Life-saving crop insurance
Soybeans, another lucrative crop, aren't doing much better. On the plains of central Kansas, Loren Alderson pulls his pickup off the road and into a dusty field of withered soy plants.
"Two years ago, this would have been about three times this tall," Alderson told DW, pointing to a stunted stalk. "It's to a large degree already lost," he added. The farmer doesn't expect to break even this year.
But according to Bruce Babcock, an agricultural economy specialist at Iowa State University, farmers like Alderson will be saved by crop insurance.
"Upwards of 85 percent of corn and soybean farmers carry crop insurance that is heavily subsidized by the federal government," Babcock explained. The coverage is tied to the changing value of the crops they produce. The drought has cut supply, and pushed prices up. This means that farmers who grow corn and soybeans will be receiving sizable compensation checks for their losses.
Livestock farmers hit hardest
Compensation will allow many of the farmers who own these burned out fields to keep their land. "Crop farmers who bought crop insurance are going to come out of this largely unscathed," Babcock said. "It's the livestock producers who are going to take it on the chin."
Many farmers who raise cattle, hogs, dairy cows or poultry are now selling animals they'd rather keep.
Nathan Pike, 78, is a son of the Dust Bowl, the disastrous, prolonged drought that sent thousands of refugees fleeing this area in the 1930s. He was born in a drought and has lived through droughts before.
"But this is probably the most damaging one I've seen," Pike said. The drought has hit even the hardiest of plants here. "I've never seen buffalo grass die. And it has."
Buffalo grass is the native prairie grass Pike relies on as a principal feed for his cattle. The low hills of his expansive ranch are covered with it, but it is in terrible shape. Relentless heat has torched his pastures.
Pike kneels to touch the toasted blades. "You can see what we're up against, this old stuff is no good at all, and we're in a fire hazard."
Pike's cows won't eat the dried grass, so he has had to buy corn or hay, hauled in from greener pastures. Across the central United States, the death of corn has push feed prices up. Pike can't make money feeding cattle this way, so he has sold most of his herd to a slaughter house. "I've been in the business for 62 years. This is the least cattle I've owned for at least 50 years."
Pike's story is commonplance in this part of the US. There are fewer live cattle in the country than at any time since 1950. High feed prices are expected to keep shrinking the US cattle herd this year.
Until recently, most of the corn grown in the US was fed to animals. Now, the largest part of it is used to make ethanol. A government quota requires that petroleum companies use enough ethanol to account for 10 percent of the fuel burned in cars. The drought and corn shortage have led to an international call for the US government to relax its ethanol mandate.
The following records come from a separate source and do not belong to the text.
At the HISS + one-dimensional multiphonon theory with HSE06 coupling level, a substitutional Mg impurity at the Ga site in beta-Ga$_2$O$_3$ (Ga site type: 6 × O at mean 2.00 Å, spin polarization 1 μB at q = 0 and 0 μB at q = -1) (remark: the host also self-traps holes; this level is far from its measurements; from an extrapolated curve; near or past the s-wave limit, so it only shows fast capture; such values missed their lab check badly, and real capture can be far faster) shows a direct multiphonon hole capture cross-section at room temperature, charge state -1 of 2.6e-12 cm². According to HSE06 + one-dimensional multiphonon theory, a substitutional Te dopant in c-Si (overall spin moment 1 μB when the defect charge is +1, 0 μB when it is 0) (remark: from an extrapolated curve; other routes probably dominate; such values missed their lab check badly, and real capture can be far faster) has a direct NMP electron capture cross section, 300 K, charge state +1 of 4.5e-15 cm², a direct NMP electron capture cross section, 150 K, charge state +1 of 5.5e-15 cm², a direct NMP electron capture cross section, 450 K, charge state +1 of 4.7e-15 cm², a direct multiphonon rate coefficient for electron capture at room temperature into the defect with initial charge q = +1 of 9.2e-08 cm³/s and a thermal activation energy of σ$_n$ near 300 K, electron capture at q = +1 of 0.00 eV. According to DD-r2SCAN + one-dimensional multiphonon theory with HSE06 coupling, the vacancy-S pair (V$_\text{O}$–S$_\text{O}$) in α-quartz SiO$_2$ in #154 (overall spin moment 1 μB when the defect charge is +1, 0 μB when it is 0, metastable arrangement when it is +1) (remark: one charge is never the lowest (negative U); from an extrapolated curve; depends on where the coupling is taken; such values missed their lab check badly, and real capture can be far faster) has a direct multiphonon hole capture cross-section at room temperature, charge state 0 of 2.3e-22 cm². At the DD-r2SCAN + one-dimensional multiphonon theory with HSE06 coupling level, interstitial H in diamond (C) (overall spin moment 0 μB when the defect charge is +1, 1 μB when it is 0) (remark: from an extrapolated curve; other routes probably dominate; such values missed their lab check badly, and real capture can be far faster) shows a direct NMP electron capture cross section, 300 K, charge state +1 of 6e-24 cm².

First-principles data

crystal; symmetry; system; method; result
In5P3As2; Cm, No. 8; -; DFT (PBEsol); formation enthalpy -0.20 eV/atom
InCu2Sb; P-6m2; -; vdW-DF-cx; V/N 18.8 A^3/atom
HgSiNP; P3m1, No. 156; -; DFT (PBE); V/N 17.7 A^3/atom
MgCl2; -; sheet; AM05; IP 8.24 eV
[RPBE ΔSCF on r²SCAN+rVV10 geometries] pristine CoSi2(111) terminated by a complete Si–Co–Si triple layer, surface Si atom (bonded to 3 Co and 2 Si, and to O of the adsorbate; level with the adsorbate-free surface's top heavy atom) beside intact adsorbed COS, adsorption density 0.91 nm⁻² (remark: its lab check passed, but had no case like this; at best metastable, as a reacted form is lower): core-level Si 2p3/2 binding energy (from the Fermi level, calibrated to one measured line) = 99.81 eV, core-level Si 2p3/2 binding-energy shift (relative to the substrate's own line) = 0.32 eV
First-principles data

- YInSi₂O₇ (C2, #5): r2SCAN meta-GGA enthalpy of formation -3.04 eV per atom
- ZrTaCSi (R3m): r2SCAN+rVV10 (remark: doubtful: it includes the strain energy of another functional's geometry) enthalpy of formation -0.60 eV per atom
- LaNiAg (P6̄2m, #189): PET-OMat-S (machine-learned potential) enthalpy of formation -0.29 eV per atom
- Ge₂Ga₂S₅ (P3̄m1, #164): PET-OMAD-S (machine-learned potential) (remark: doubtful: it includes the strain energy of another functional's geometry) enthalpy of formation -0.44 eV per atom
- Ti₆Ni₁₆Si₇ (Fm3̄m, #225): DFT (PBE) enthalpy of formation -0.70 eV per atom
- WVS₂Te₂ (P3m1, #156): DFT (PBE) (remark: doubtful: it includes the strain energy of another functional's geometry) enthalpy of formation -0.47 eV per atom
- HfZrO₄ (P4̄m2, #115): DFT (PBE) (remark: doubtful: it includes the strain energy of another functional's geometry) enthalpy of formation -3.40 eV per atom
- NiSb2F12 (P-1): DFT-LDA (remark: doubtful: it includes the strain energy of another functional's geometry) enthalpy of formation -2.32 eV per atom
- TiPtSi₄ (R3̄m, #166): DFT (PBEsol) enthalpy of formation -0.42 eV per atom
- Ta₂MoGeSi₅ (Cm, #8): DFT (PBE) enthalpy of formation -0.36 eV per atom
- Hf3TiN2 (Cc): PET-OMat-S (machine-learned potential) enthalpy of formation -1.29 eV per atom
- VAsBr (Cmmm, #65): DFT (PBEsol) enthalpy of formation -0.32 eV per atom
- Zn₃P₂ (Pn3̄m, #224): SevenNet-l3i5 (machine-learned potential) enthalpy of formation -0.02 eV per atom [measured: Zn3P2 (P42/nmc): formation enthalpy = -165.3 kJ/mol, or -0.34271 eV/atom (298 K)]
- Mn5Sn3 (P63/mcm): AM05 (remark: doubtful: it includes the strain energy of another functional's geometry) enthalpy of formation 0.22 eV per atom
- wurtzite CdS: MACE-MPA-0+D3(BJ) (machine-learned potential) enthalpy of formation -0.68 eV per atom [measured: formation enthalpy = -144 kJ/mol (298 K)]
- Zr₃CN (R3c, #161): r2SCAN meta-GGA (remark: doubtful: it includes the strain energy of another functional's geometry) enthalpy of formation -1.20 eV per atom
- Ti₂NbMoN₄ (P3m1, #156): WC (remark: doubtful: it includes the strain energy of another functional's geometry) enthalpy of formation -1.29 eV per atom
- SrCo₃Ru₄O₁₂ (Im3̄, #204): PBE+U enthalpy of formation -1.57 eV per atom
- AgAlMn₂O₆ (P4/mmm, #123): DFT (PBEsol) (remark: doubtful: it includes the strain energy of another functional's geometry) enthalpy of formation -1.34 eV per atom
- Cu2NiSn (F-43m): DFT (PBE) enthalpy of formation -0.04 eV per atom [measured: Cu2NiSn (alloy, Fm-3m): formation enthalpy = -56.39 kJ/mol (298 K, tin solution drop calorimetry)]
- FeSi-type RuSi (P2₁3, #198): DFT (PBE) enthalpy of formation -0.63 eV per atom [measured: RuSi (phase not stated): formation enthalpy = -67 kJ/mol (298 K)]
- PtNi₃Ga₄ (R3, #146): DFT (PBE) enthalpy of formation -0.46 eV per atom
- RuRhAl₂ (P4/mmm, #123): DFT (PBEsol) enthalpy of formation -0.90 eV per atom
- TaNb₅As₆ (P6̄m2, #187): DFT (PBEsol) enthalpy of formation -0.72 eV per atom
[ωB97M-V/SMD//B3LYP-D4 with no outer waters] aqueous [TiF2(OH)3(H2O)]⁻, distorted octahedral, singlet: lowest Ti–F bond order (Wiberg) = 0.58, largest Ti–F Wiberg bond order = 0.61, minimum Ti–OH Wiberg bond order = 0.78, WBI_max(Ti–OH) = 0.90, Wiberg bond index (WBI) of the Ti–water bond = 0.15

Computed values

- BeZnSe2 (space group R-3m): HSE06 (remark: doubtful) calculated lowest direct bandgap 0.594 eV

DFT results

## TaNb₃P₄ in Pmm2, No. 25
DFT-PBEsol results
density: 7.577 g/cc
mean NN distance: 2.483 Å
a: 3.508 Å
lattice parameter b: 11.49 Å
c-axis lattice parameter: 6.344 Å
⟨d_NN⟩ (P site, 6-fold coordination): 2.539 Å

## Ti₂NbGe₆ in C222, No. 21, (010) biaxial strain, ε = -2%
DFT-r2SCAN results
remark: doubtful
E_strained − E_unstrained: 14.69 meV atom⁻¹

## VFeC in P3m1, No. 156, -0.8% strain applied along the [0001] axis
PW91 results
magnetic moment: 0.38 μ_B/atom

## GeSc₂Se₄ in I-4m2, No. 119
PET-OMat-S (machine-learned potential) results
volume per atom: 23.9 Å3/atom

Meanwhile, government agencies have been able to help livestock farmers a little by opening up land for grazing, buying excess meat for school lunches and providing loans. More substantial help is tied up in Washington.
Joe Aistrup, a professor at Kansas State University, said the current situation leaves farmers high and dry "both in terms of the weather and in terms of relief from Washington."
Farmers like Dale Mauch in Colorado have little choice but to hunker down and pray for rain. "All you can do is start over," he said. "Plant feed, get ready to plant wheat. That's the thing about farming, we're always starting over."